### What to produce
According to the text on government intervention in Canada's real estate market, which bill did Ontario pass in 2019?

### Source extract
══════════════════════════════

“How does the public sector partner with the private sector to create social impact?”
Costs, regulation and political issues are among the top economic, social and development concerns for the real estate industry in 2020. As discussions about housing affordability take centre stage in the policy landscape, governments have stepped up their efforts to respond by intervening in Canada’s real estate market.
At the federal level, debate has continued around the mortgage stress test, which has had the effect of restraining activity not only in expensive real estate markets like those in Vancouver and Toronto but also in other areas where affordability is less of a concern.
While some of the interventions can help moderate price increases by tempering demand, the real solution lies in making it easier to supply the market with new housing.
In Ontario, the government has heard the calls to address supply. In 2019, for example, it passed Bill 108, which will restore some of the procedures of the old Ontario Municipal Board at the new Local Planning Appeal Tribunal. Interviewees believe this will streamline decision making and help alleviate some housing supply issues.
In Quebec, Montreal has taken a different approach with its proposed 20-20-20 plan. Under the plan, the city would require developers to set aside certain percentages of new residential developments for social, affordable and family-oriented housing. In many cases, they can make a financial contribution in lieu of setting aside units.
The real estate industry has raised significant concerns about the cost impacts of the unintended consequences of these types of policies. While they may help create some new affordable units, the added costs will likely worsen affordability overall.
Looking at the mortgage stress test, it has helped to dampen price increases, but it has done so by taking some homebuyers out of the market. It’s time for the government to recognize that, aside from Vancouver, Toronto and potentially a few rising markets, affordability is less of a concern in most cities and provinces, which shouldn’t be subject to the same rules.
Adding to the concern is the fact that an opaque and unregulated lending market has emerged that’s creating the very risks that the stress test had tried to avoid. With traditional lending markets closed to some buyers, many have turned to private mortgage funds or the developers themselves to get the funding they need to close their homes, often at significantly higher rates. The end result is greater consumer and market risk.
Beyond the problem of unintended consequences, there’s also the issue of inconsistency in government policies. While the stress test dampens demand, for example, the government is also boosting the pool of potential homebuyers by increasing immigration.

══════════════════════════════

### Data provided
{"compound": "amorphous Al2O3-HfO2-ZrO2-Ta2O5 (molar ratio 29.9:47.6:16.3:6.1)", "method": "ML-r2SCAN+rVV10", "remark": "a learned potential made the glass", "ΔE_f [eV/atom]": -3.44}
{"compound": "amorphous Sb18Te82", "method": "ML-r2SCAN+rVV10", "remark": "a learned potential made the glass", "ΔE_f [eV/atom]": 0.07}
{"compound": "amorphous Mo40Ni38Al22", "method": "ML-DFT (r2SCAN)", "remark": "a learned potential made the glass", "ΔE_f [eV/atom]": -0.05}
{"compound": "amorphous O32Y31Co25Zr12", "method": "ML-DFT (r2SCAN)", "remark": "a learned potential made the glass", "ΔE_f [eV/atom]": -1.84}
Compound	Symmetry	Functional	Predicted bandgap energy [eV]
Ge1 K4 Si1 Zn2	Amm2, no. 38	ML-hybrid DFT (HSE06)	0.76
Ca3ZnSe4	Pmn21	ML-G0W0 with spin-orbit coupling	3.97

Estimates, from a fitted model

Columns: ML-estimated a-axis lattice constant [Å]; ML-estimated Debye temperature [K]; ML-estimated shear modulus [GPa]; ML-estimated hardness [GPa]; ML-estimated highest phonon frequency [cm⁻¹]
KZnAu3C6N6 (No. 149): 7.5 170 9.2 2.2 2195
GdCd2Pt9 (No. 194): 5.44 230 65 3.7 221
Ge2GaSb3 (P-4m2): 4.56 250 29.6 3.3 227
Ta2GaSc3 (No. 194): 5.07 290 48.6 5.3 279
H4AsF (No. 186): 5.56 210 4.95 1.2 2822
Cr2SbP (No. 194): 3.67 400 72 6.6 377
NbGaSb (No. 194): 3.81 340 76 4.7 263
TbIn2Pt5 (I4/mmm): 4.40 230 59 3.7 209
Nd5Ga3 (No. 130): 8.3 210 24.1 2.5 165
HfSn3 (No. 194): 5.21 220 34.2 1.9 163
BaIn0.06Pb2.94 (R-3m): 8.2 130 15.7 1.0 125
KNbGe2O7 (No. 100): 8.4 390 34.6 5.6 1007
NaFe1.7V0.3PO12S2 (R-3c): 8.9 470 37.2 5.7 1344
HoO (No. 225): 4.80 360 89 9 338
RbSn2Cl5 (No. 140): 8.3 160 9.0 0.45 250
MnFe0.2Zn0.8Co4O8 (No. 227): 8.8 500 64 10 680
Cs2Sn(HO)6 (No. 148): 7.9 260 14.1 1.2 2807
NdCo4As12 (No. 204): 8.4 400 82 9 315
Ga4IrGe13 (No. 128): 7.6 320 46.0 5.1 281
Na0.8Li0.2RbO (No. 129): 5.12 260 14.6 1.7 443
V5.95Cr0.85S2.14Te0.06 (No. 189): 8.1 490 91 7.8 445
YCoAl5 (P4/mmm): 4.35 560 76 5.6 369
Pr(S3Os)4 (Im-3): 9.5 310 48.5 6.5 458
PrInCu2Se4 (No. 82): 6.8 220 24.5 2.1 220
YNi4.22Ga0.78 (P6/mmm): 4.92 390 63 6.5 302
CaMn2 (Fd-3m): 7.1 330 32.4 3.6 249
NaCa3IrO6 (No. 167): 9.8 400 46.8 7.2 656
Rb2Zn2Se3O12 (No. 198): 9.6 280 19.0 2.8 957
Ba2InCO6 (No. 164): 6.7 350 41.2 4.9 1424
Nb0.15Ta1.85N0.86 (No. 162): 5.76 380 146 14 618
TbSi4Pd9 (No. 140): 8.2 280 52 6.2 377
Ba0.98Gd0.02Co2B2 (No. 139): 3.71 370 54 9 644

══════════════════════════════

### Solved exercise
Bill 108